Exercise instructions — Transcribe the records exactly from the line with "O6Sc2W (No. 60)" to the end, both included.
══ Task input
Simulation summary

crystal & space group & case & functional & remark & result & experiment \\
\hline
SrTi2ZrO6 & R32, #155 & - & r2SCAN & - & density of states within about 0.2 eV of the Fermi energy 0.328 states/eV per atom; spin polarisation near the Fermi level 92.41 %; maximum local spin moment 0.585 Bohr magnetons & - \\
Cu2NiSn & F-43m & - & PBE & without LO-TO splitting & highest optical phonon frequency at Γ 195 cm⁻¹ & - \\
InGa2Al2Sb5 & Cm, #8 & (010) in-plane biaxial strain of +0.8% & PET-OMAD-S (machine-learned potential) & - & E(ε) − E(0) 1.117 meV/atom; mean in-plane stress (negative in compression) 0.760 GPa & - \\
SnPbSeTe & Pmn21 & at 1.5 GPa & B3LYP & - & calculated Eg (direct) 1.510 eV & - \\
RuNiAg & Fmm2, #42 & - & AM05 & doubtful: it includes the strain energy of another functional's geometry & formation enthalpy 0.49 eV atom⁻¹ & - \\
aluminium arsenide (AlAs) & - & - & PET-MAD-S 1.6 (machine-learned potential) & - & calculated Vickers hardness (empirical relation) 6.041 GPa; speed of sound (longitudinal, polycrystalline) 5.737 km s⁻¹; polycrystalline transverse sound velocity 3.292 km s⁻¹; elastic Debye temperature θD 383.3 K & microindentation hardness = 5 GPa (sphalerite, 50 g load), longitudinal speed of sound = 5.7 km/s (approximate, derived from GaAs/AlAs superlattice line frequencies with elastic model, along growth axis, Raman folded acoustic phonons), Debye temperature = 417 K (sphalerite) \\
WMoO6 & Cmmm & - & HSE06@PBE & - & calculated energy gap 1.85 eV & - \\
SnSi5 & P3m1 & +1% biaxial strain in the (0001) plane, other dimensions held & PBE & - & ⟨dNN⟩ 2.412 Å; minimum first-shell distance around Sn 2.541 Å; longest Sn bond length in the first coordination shell 2.629 Å & - \\
GeSi9 & Cm & at 1.5 GPa & HSE06@PBE & - & calculated Eg (direct) 1.499 eV & - \\
RhCo & P3m1, #156 & - & PBE & - & density of states within about 0.2 eV of the Fermi energy 1.264 states/eV per atom; average Fermi velocity 2.983 10⁵ m/s; spin polarisation near the Fermi level -10.19 %; maximum local spin moment 1.777 Bohr magnetons & - \\
Mn3SnC & Pm-3m, #221 & (001) in-plane biaxial strain of -2% & LAK & - & net magnetic moment μ 1.70 μB/atom & unstrained Mn3SnC (perovskite, Pm-3m): saturation moment per atom = 0.42 μB (ferromagnetic, per Mn atom) \\
MnPdGa & P-62m, #189 & - & PBE & - & maximum local spin moment 3.680 Bohr magnetons & - \\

Simulation summary

r²SCAN gives the (110) face of Cu2Ni [Fm-3m] (thickness t = 5.6 Å) a surface energy γ of 1.49 J/m2.
PET-OMat-S (machine-learned potential) gives the (10-10) surface of CoAg [R-3m] (3.9 Å film) a surface energy γ of 1.15 J/m2.
PBEsol predicts that the (11-20) surface of delafossite CuInO2 [R-3m] (8.3 Å film) has a surface energy γ of 0.98 J/m2.
PBEsol gives the (100) face of InNi2Sb [Pmn2_1] (thickness t = 3.8 Å) a surface energy γ of 1.11 J/m2.
Measurements on O2Si (amorphous) find a mean surface energy of 0.26 J/m² (296 K, total surface energy, anhydrous, heat of solution). Vashishta (force field) gives the (100) face of alpha-cristobalite O2Si (thickness t = 5.0 Å) (remark: doubtful: this method may have relaxed the cell to another structure than the given one) a surface energy γ of 0.44 J/m2.
rev-vdW-DF2 predicts that the (11-20) surface of WC-type MoN [P-6m2] (5.7 Å film) has a surface energy γ of 2.34 J/m2.
Measurements on Al (Fm-3m) find a mean surface energy of 0.98 J/m². RPBE+D3 predicts that the (111) surface of Al [Fm-3m] (9.2 Å film) has a surface energy γ of 1.10 J/m2.
PBEsol gives the (11-20) face of BiLiO3 [R-3c] (thickness t = 8.1 Å) a surface energy γ of 1.17 J/m2.
LDA predicts that the (100) face of AsIn3P2 [Imm2] (thickness t = 6.3 Å) has a surface energy γ of 0.77 J/m2.
LDA predicts that the (11-20) face of hcp Ir [P6_3/mmc] (thickness t = 8.3 Å) (remark: doubtful: it includes the strain energy of another functional's geometry) has a surface energy γ of 3.50 J/m2.
MACE-MPA-0+D3(BJ) (machine-learned potential) predicts that the (001) face of α-cristobalite GeO2 (thickness t = 10.8 Å) has a surface energy γ of 1.51 J/m2.
PBE predicts that the (11-20) face of AsGaInP [P3m1] (thickness t = 8.3 Å) has a surface energy γ of 0.47 J/m2.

{"compound": "NiAs-type manganese monoselenide", "method": "hybrid DFT (HSE06)", "formation enthalpy [eV atom⁻¹]": -1.0, "measured": "MnSe (cubic, Fm-3m): formation enthalpy -149 kJ/mol (298 K)"}
{"compound": "potassium vanadium oxide KV3O5", "space_group": "P1, No. 1", "method": "r2SCAN+U", "formation enthalpy [eV atom⁻¹]": -2.4}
Simulation summary

monoclinic C8H12O4S in P2_1, monoclinic / r²SCAN+rVV10 shifted to the HSE06 gap / absorption threshold for vertical transitions at α = 1 μm⁻¹ 5.43 eV / calculated onset–gap separation (E_onset − E_gap) 0.14 eV / absorption threshold for vertical transitions at α = 10 μm⁻¹ 6.95 eV / optical absorption coefficient for vertical transitions at a wavelength of 589 nm 0.00 per μm / limiting efficiency of a 0.5-micrometre-thick solar cell based on the direct absorption spectrum 0.0 %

(112̄0) trigonal ordered Cd₀.₅Zn₀.₅Te surface [P3m1], film thickness 8.8 Å by DFT (r2SCAN) -> surface energy σ 0.2 J/m²
(100) orthorhombic TaVP₂ surface [Imm2], film thickness 6.4 Å by MACE-MPA-0 (machine-learned potential) -> surface energy σ 2.3 J/m²
TiW2 [P-3m1], (11-20) surface, 8.9 Å film by DFT (PBEsol) -> surface energy σ 2.9 J/m²
(112̄0) rhombohedral InAlCTe surface [R3m], film thickness 3.6 Å by DFT (PBE) -> surface energy σ 0.3 J/m²
(100) tetragonal Tl₂CdGeTe₄ surface [I4̄2m], film thickness 4.2 Å by DFT (r2SCAN) -> surface energy σ 0.2 J/m²
(001) orthorhombic MgTiN₂ surface [Pnma], film thickness 10.7 Å by DFT (PBE) -> surface energy σ 1.4 J/m²
(112̄0) rhombohedral MgBi₂TiO₆ surface [R3̄], film thickness 11.3 Å by PBE+rVV10L (remark: doubtful: it includes the strain energy of another functional's geometry) -> surface energy σ 1.0 J/m²
(112̄0) trigonal In₃PAsSb surface [P3m1], film thickness 4.4 Å by PBE+D3 (remark: doubtful: it includes the strain energy of another functional's geometry) -> surface energy σ 0.5 J/m²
Computed values

zinc-blende CdTe (F-43m) by r²SCAN+rVV10 (remark: without LO-TO splitting) -> top optical phonon 140 cm-1; vs experiment: highest zone-centre phonon = 141 cm⁻¹ (Raman scattering)
orthorhombic HgO by DFT (r2SCAN) -> net moment 0.00 μB/atom
Zr4Tc3Pt (Im-3m) by DFT (r2SCAN) -> logarithmic mean energy of the phonons that couple in r2SCAN 17.9 meV, product of λ and the phonons' mean square energy 88 meV²
B2BaF8 (No. 12) by DFT (r2SCAN) -> net moment 0.00 μB/atom
Sr2Pd3Ag (P63/mmc) by a learned potential, which relaxed it where DFT didn't -> volume, as a learned potential alone relaxes it 20.57 Å³ per atom, formation energy, as a learned potential alone relaxes it -0.531 eV per atom, energy above rivals, as a learned potential alone relaxes it 18 meV per atom
CsMoNbO6 (No. 76) by DFT (r2SCAN) -> least principal strain coefficient in a field along the polar axis -3.1 pC/N, largest coupling of a shear thickness vibration 6.3 %, largest transverse coefficient e31,f of a clamped film 0.93 C/m², largest harvesting figure e31,f²/ε 2.0 GPa
AgMo3Se3 (No. 74) by r²SCAN+rVV10 -> density 7.45 g/cm³, cohesive energy 4.59 eV/atom, states at Fermi level 0.119 per eV per atom
In7Rh (No. 14), treated as non-magnetic by DFT (r2SCAN) -> volume 23.8 Å³/atom
Au3KS2 (No. 164) by r²SCAN+rVV10 -> volume 25.4 Å³/atom
NbReSi (No. 189) by DFT (r2SCAN) -> volume 14.8 Å³/atom
O6Sc2W (No. 60) by DFT (r2SCAN) -> energy of formation -3.21 eV/atom
Cd2ScSbO6 (R3) by hybrid DFT (HSE06) -> calculated least direct gap 3.68 eV, density 6.66 g/cm³, energy above competing phases -6 meV/atom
════
Task answer —
O6Sc2W (No. 60) by DFT (r2SCAN) -> energy of formation -3.21 eV/atom
Cd2ScSbO6 (R3) by hybrid DFT (HSE06) -> calculated least direct gap 3.68 eV, density 6.66 g/cm³, energy above competing phases -6 meV/atom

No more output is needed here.